_WORK REQUIRED:_ Return the entries below precisely, omitting nothing.

_DATA RECORDS:_

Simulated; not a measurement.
{"formula": "MnCrF5", "space_group": "C2/c", "property": "Bader charges", "method": {"name": "r²SCAN+U (U = 1.7 eV on Mn and 1 eV on Cr), with Bader's analysis of the density", "program": "our DFT code", "known_error": "In our tests on over 100 crystals, our DFT code's and VASP's mean charges of an element differed by 0.01 e in the median, and by about 0.3 e at most, in perchlorates, where our DFT code's match a calculation with all the electrons."}, "notes": ["A Bader charge is not an oxidation state: in a salt it's usually smaller, and in an alloy it also counts how the atoms share the space.", "Our own script averages the atoms' charges, and gives any maximum of the density on a bond between two like atoms of a non-metal or metalloid to those atoms.", "The remaining notes are on the crystal's structure and ground state.", "In our tests on five chlorides and bromides, the gap in r²SCAN with a U was up to 1.5 eV too narrow. We have tested no fluoride, whose gap may be several eV too narrow.", "r²SCAN+U can choose the wrong magnetic order, or give one to a crystal that really has none."], "caution": "The crystal's structure or ground state is in some doubt; see the notes after the results.", "values": {"mean_charges_e": {"Mn": 1.7, "Cr": 2.08, "F": -0.76}, "mean_basin_volumes_Å3": {"Mn": 10.0, "Cr": 7.6, "F": 14.6}}, "structure": {"cell": {"a": 8.627, "b": 6.291, "c": 7.382, "beta": 115.37}, "sites": [["Mn", "4e", 0, 0.4632, 0.25], ["Cr", "4a", 0, 0, 0], ["F", "4e", 0, 0.0905, 0.25], ["F", "8f", 0.0193, 0.2989, 0.9673], ["F", "8f", 0.2406, 0.0339, 0.628]], "relaxed_in": "r²SCAN+U (U = 1.7 eV on Mn and 1 eV on Cr)", "starting_structure": "a measured one from the Crystallography Open Database"}, "ground_state": {"method": "r²SCAN+U", "program": "our DFT code", "energy_above_hull_meV_per_atom": 15, "magnetic_order": "ferromagnetic", "kind_of_order_is_decided_in_this_method": false}, "notes_on_the_results": {"notes": ["The remaining notes are on the crystal's structure and ground state.", "The magnetic order is undecided, since the lowest states are too close to rank with confidence.", "The gap depends on the order: in r²SCAN+U and on the same k-points, another state, with opposed spins and no net moment, has a gap that is 0.49 eV wider."]}, "run_times": {"this_property": ["Our DFT code, r²SCAN+U single point with Bader charges (14 atoms, 288 k-points, spin-polarised): 26 s on 16 vCPUs (AMD EPYC)."]}}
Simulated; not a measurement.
{"formula": "NbSbO4", "space_group": "P-1", "property": "band gap", "method": {"name": "HSE06, without phonons or spin–orbit coupling, but for the values that name the coupling", "program": "dft", "known_error": "In our tests on 25 oxides of early transition metals to which it gave 2 to 4 eV, HSE06 missed the measured gap, mostly an edge of absorption, by 0.4 eV on average, and was usually too wide."}, "notes": ["HSE06's band edges were sought on its k-mesh, at points where the ground state's bands lie at or near their edges, and where its own levels pointed to a narrower gap. So a place that symmetry doesn't fix is usually taken from those bands, and is only rough.", "The change that spin–orbit coupling makes to the gap is from HSE06 made self-consistent with it.", "Coordinates of k are in the reciprocal axes of the conventional cell."], "values": {"band_gap_eV": 3.47, "gap_type": "indirect, but nearly direct", "valence_top_at": "Γ", "conduction_bottom_at": "near k = (0.03, −0.15, 0.43)", "least_direct_gap_eV": 3.48, "least_direct_gap_at": "Γ", "band_gap_with_spin_orbit_eV": 3.46, "least_direct_gap_with_spin_orbit_eV": 3.47}, "measured": ["Measured on NbSbO4 (Pna21): band gap 3.1 eV (powder, diffuse reflectance).", "Measured on SbNbO4 (Pna21): band gap 3.1 eV (powder)."], "structure": {"cell": {"a": 5.472, "b": 7.614, "c": 8.249, "alpha": 102.81, "beta": 90.43, "gamma": 93.5}, "sites": [["Nb", "2i", 0.2205, 0.3424, 0.1753], ["Nb", "2i", 0.2418, 0.327, 0.6759], ["Sb", "2i", 0.2415, 0.8866, 0.1545], ["Sb", "2i", 0.2761, 0.8449, 0.6507], ["O", "2i", 0.0024, 0.9043, 0.8165], ["O", "2i", 0.0516, 0.8338, 0.3464], ["O", "2i", 0.081, 0.5526, 0.7459], ["O", "2i", 0.185, 0.3136, 0.9535], ["O", "2i", 0.2689, 0.3267, 0.4593], ["O", "2i", 0.4391, 0.545, 0.2317], ["O", "2i", 0.4355, 0.099, 0.6802], ["O", "2i", 0.4622, 0.1485, 0.1704]], "relaxed_in": "r²SCAN", "starting_structure": "a guess, made by putting other elements into another crystal's structure, and relaxing or resizing it with learned potentials"}, "ground_state": {"method": "r²SCAN", "program": "dft", "energy_above_hull_meV_per_atom": 42, "band_gap_eV": 2.7, "band_gap_with_spin_orbit_eV": 2.69, "magnetic_order": "none"}, "notes_on_the_results": {"notes": ["The remaining notes are on the crystal's structure and ground state.", "The crystal lies 42 meV per atom above another structure of this formula, a measured one (COD 1530606) in space group Pna2_1."]}, "run_times": {"this_property": ["HSE06 single point with band energies, 2 runs (24 atoms): 14 s (12 k-points, bands at 1 k-point) and 38 s (30 k-points, bands at 7 k-points) on 16 vCPUs (AMD EPYC).", "HSE06+SOC single point with band energies (24 atoms, 12 k-points, bands at 1 k-point): 65 s on 32 vCPUs (AMD EPYC).", "Together these used 49 vCPU-minutes."]}}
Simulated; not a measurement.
{"formula": "Ho4FeGa12", "space_group": "Im-3m", "property": "Bader charges", "method": {"name": "r²SCAN, with Bader's analysis of the density", "program": "our DFT code", "known_error": "In our tests on ten compounds of lanthanides with 4f in the core, our DFT code's charge on the lanthanide was 0.03 to 0.08 e higher than VASP's, and no other element's differed by more."}, "notes": ["A Bader charge is not an oxidation state: in a salt it's usually smaller, and in an alloy it also counts how the atoms share the space.", "Our own script averages the atoms' charges, and gives any maximum of the density on a bond between two like atoms of a non-metal or metalloid to those atoms.", "Electrons between the atoms, as in an electride, count as an atom's unless the density has a maximum there.", "The remaining notes are on the crystal's structure and ground state.", "Ho is calculated as trivalent, with its 4f electrons held in the core, so their moment and levels are left out. Its PAW file is pslibrary's, regenerated with an added f projector that was set by agreement with VASP.", "r²SCAN puts the magnetic metals Cr, Fe and Co too low in energy beside many of their compounds, so one that has been made can seem unstable, most of all where that element is among its competing phases.", "r²SCAN can give a metal moments that are too large, or that the real one lacks, and can choose the wrong order."], "values": {"mean_charges_e": {"Ho": 1.43, "Fe": -0.11, "Ga": -0.47}, "mean_basin_volumes_Å3": {"Ho": 16.1, "Fe": 14.6, "Ga": 19.0}}, "structure": {"cell": {"a": 8.501}, "sites": [["Ho", "8c", 0.25, 0.25, 0.25], ["Fe", "2a", 0, 0, 0], ["Ga", "12d", 0.25, 0, 0.5], ["Ga", "12e", 0.2893, 0, 0]], "relaxed_in": "r²SCAN", "starting_structure": "a measured one from the Crystallography Open Database"}, "ground_state": {"method": "r²SCAN", "program": "our DFT code", "energy_above_hull_meV_per_atom": 2, "magnetic_order_without_4f_moments": "ferromagnetic"}, "run_times": {"this_property": ["Our DFT code, r²SCAN single point with Bader charges (17 atoms, 256 k-points, spin-polarised): 35 s on 16 vCPUs (AMD EPYC)."]}}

_YOUR RESPONSE:_
Simulated; not a measurement.
{"formula": "MnCrF5", "space_group": "C2/c", "property": "Bader charges", "method": {"name": "r²SCAN+U (U = 1.7 eV on Mn and 1 eV on Cr), with Bader's analysis of the density", "program": "our DFT code", "known_error": "In our tests on over 100 crystals, our DFT code's and VASP's mean charges of an element differed by 0.01 e in the median, and by about 0.3 e at most, in perchlorates, where our DFT code's match a calculation with all the electrons."}, "notes": ["A Bader charge is not an oxidation state: in a salt it's usually smaller, and in an alloy it also counts how the atoms share the space.", "Our own script averages the atoms' charges, and gives any maximum of the density on a bond between two like atoms of a non-metal or metalloid to those atoms.", "The remaining notes are on the crystal's structure and ground state.", "In our tests on five chlorides and bromides, the gap in r²SCAN with a U was up to 1.5 eV too narrow. We have tested no fluoride, whose gap may be several eV too narrow.", "r²SCAN+U can choose the wrong magnetic order, or give one to a crystal that really has none."], "caution": "The crystal's structure or ground state is in some doubt; see the notes after the results.", "values": {"mean_charges_e": {"Mn": 1.7, "Cr": 2.08, "F": -0.76}, "mean_basin_volumes_Å3": {"Mn": 10.0, "Cr": 7.6, "F": 14.6}}, "structure": {"cell": {"a": 8.627, "b": 6.291, "c": 7.382, "beta": 115.37}, "sites": [["Mn", "4e", 0, 0.4632, 0.25], ["Cr", "4a", 0, 0, 0], ["F", "4e", 0, 0.0905, 0.25], ["F", "8f", 0.0193, 0.2989, 0.9673], ["F", "8f", 0.2406, 0.0339, 0.628]], "relaxed_in": "r²SCAN+U (U = 1.7 eV on Mn and 1 eV on Cr)", "starting_structure": "a measured one from the Crystallography Open Database"}, "ground_state": {"method": "r²SCAN+U", "program": "our DFT code", "energy_above_hull_meV_per_atom": 15, "magnetic_order": "ferromagnetic", "kind_of_order_is_decided_in_this_method": false}, "notes_on_the_results": {"notes": ["The remaining notes are on the crystal's structure and ground state.", "The magnetic order is undecided, since the lowest states are too close to rank with confidence.", "The gap depends on the order: in r²SCAN+U and on the same k-points, another state, with opposed spins and no net moment, has a gap that is 0.49 eV wider."]}, "run_times": {"this_property": ["Our DFT code, r²SCAN+U single point with Bader charges (14 atoms, 288 k-points, spin-polarised): 26 s on 16 vCPUs (AMD EPYC)."]}}
Simulated; not a measurement.
{"formula": "NbSbO4", "space_group": "P-1", "property": "band gap", "method": {"name": "HSE06, without phonons or spin–orbit coupling, but for the values that name the coupling", "program": "dft", "known_error": "In our tests on 25 oxides of early transition metals to which it gave 2 to 4 eV, HSE06 missed the measured gap, mostly an edge of absorption, by 0.4 eV on average, and was usually too wide."}, "notes": ["HSE06's band edges were sought on its k-mesh, at points where the ground state's bands lie at or near their edges, and where its own levels pointed to a narrower gap. So a place that symmetry doesn't fix is usually taken from those bands, and is only rough.", "The change that spin–orbit coupling makes to the gap is from HSE06 made self-consistent with it.", "Coordinates of k are in the reciprocal axes of the conventional cell."], "values": {"band_gap_eV": 3.47, "gap_type": "indirect, but nearly direct", "valence_top_at": "Γ", "conduction_bottom_at": "near k = (0.03, −0.15, 0.43)", "least_direct_gap_eV": 3.48, "least_direct_gap_at": "Γ", "band_gap_with_spin_orbit_eV": 3.46, "least_direct_gap_with_spin_orbit_eV": 3.47}, "measured": ["Measured on NbSbO4 (Pna21): band gap 3.1 eV (powder, diffuse reflectance).", "Measured on SbNbO4 (Pna21): band gap 3.1 eV (powder)."], "structure": {"cell": {"a": 5.472, "b": 7.614, "c": 8.249, "alpha": 102.81, "beta": 90.43, "gamma": 93.5}, "sites": [["Nb", "2i", 0.2205, 0.3424, 0.1753], ["Nb", "2i", 0.2418, 0.327, 0.6759], ["Sb", "2i", 0.2415, 0.8866, 0.1545], ["Sb", "2i", 0.2761, 0.8449, 0.6507], ["O", "2i", 0.0024, 0.9043, 0.8165], ["O", "2i", 0.0516, 0.8338, 0.3464], ["O", "2i", 0.081, 0.5526, 0.7459], ["O", "2i", 0.185, 0.3136, 0.9535], ["O", "2i", 0.2689, 0.3267, 0.4593], ["O", "2i", 0.4391, 0.545, 0.2317], ["O", "2i", 0.4355, 0.099, 0.6802], ["O", "2i", 0.4622, 0.1485, 0.1704]], "relaxed_in": "r²SCAN", "starting_structure": "a guess, made by putting other elements into another crystal's structure, and relaxing or resizing it with learned potentials"}, "ground_state": {"method": "r²SCAN", "program": "dft", "energy_above_hull_meV_per_atom": 42, "band_gap_eV": 2.7, "band_gap_with_spin_orbit_eV": 2.69, "magnetic_order": "none"}, "notes_on_the_results": {"notes": ["The remaining notes are on the crystal's structure and ground state.", "The crystal lies 42 meV per atom above another structure of this formula, a measured one (COD 1530606) in space group Pna2_1."]}, "run_times": {"this_property": ["HSE06 single point with band energies, 2 runs (24 atoms): 14 s (12 k-points, bands at 1 k-point) and 38 s (30 k-points, bands at 7 k-points) on 16 vCPUs (AMD EPYC).", "HSE06+SOC single point with band energies (24 atoms, 12 k-points, bands at 1 k-point): 65 s on 32 vCPUs (AMD EPYC).", "Together these used 49 vCPU-minutes."]}}
Simulated; not a measurement.
{"formula": "Ho4FeGa12", "space_group": "Im-3m", "property": "Bader charges", "method": {"name": "r²SCAN, with Bader's analysis of the density", "program": "our DFT code", "known_error": "In our tests on ten compounds of lanthanides with 4f in the core, our DFT code's charge on the lanthanide was 0.03 to 0.08 e higher than VASP's, and no other element's differed by more."}, "notes": ["A Bader charge is not an oxidation state: in a salt it's usually smaller, and in an alloy it also counts how the atoms share the space.", "Our own script averages the atoms' charges, and gives any maximum of the density on a bond between two like atoms of a non-metal or metalloid to those atoms.", "Electrons between the atoms, as in an electride, count as an atom's unless the density has a maximum there.", "The remaining notes are on the crystal's structure and ground state.", "Ho is calculated as trivalent, with its 4f electrons held in the core, so their moment and levels are left out. Its PAW file is pslibrary's, regenerated with an added f projector that was set by agreement with VASP.", "r²SCAN puts the magnetic metals Cr, Fe and Co too low in energy beside many of their compounds, so one that has been made can seem unstable, most of all where that element is among its competing phases.", "r²SCAN can give a metal moments that are too large, or that the real one lacks, and can choose the wrong order."], "values": {"mean_charges_e": {"Ho": 1.43, "Fe": -0.11, "Ga": -0.47}, "mean_basin_volumes_Å3": {"Ho": 16.1, "Fe": 14.6, "Ga": 19.0}}, "structure": {"cell": {"a": 8.501}, "sites": [["Ho", "8c", 0.25, 0.25, 0.25], ["Fe", "2a", 0, 0, 0], ["Ga", "12d", 0.25, 0, 0.5], ["Ga", "12e", 0.2893, 0, 0]], "relaxed_in": "r²SCAN", "starting_structure": "a measured one from the Crystallography Open Database"}, "ground_state": {"method": "r²SCAN", "program": "our DFT code", "energy_above_hull_meV_per_atom": 2, "magnetic_order_without_4f_moments": "ferromagnetic"}, "run_times": {"this_property": ["Our DFT code, r²SCAN single point with Bader charges (17 atoms, 256 k-points, spin-polarised): 35 s on 16 vCPUs (AMD EPYC)."]}}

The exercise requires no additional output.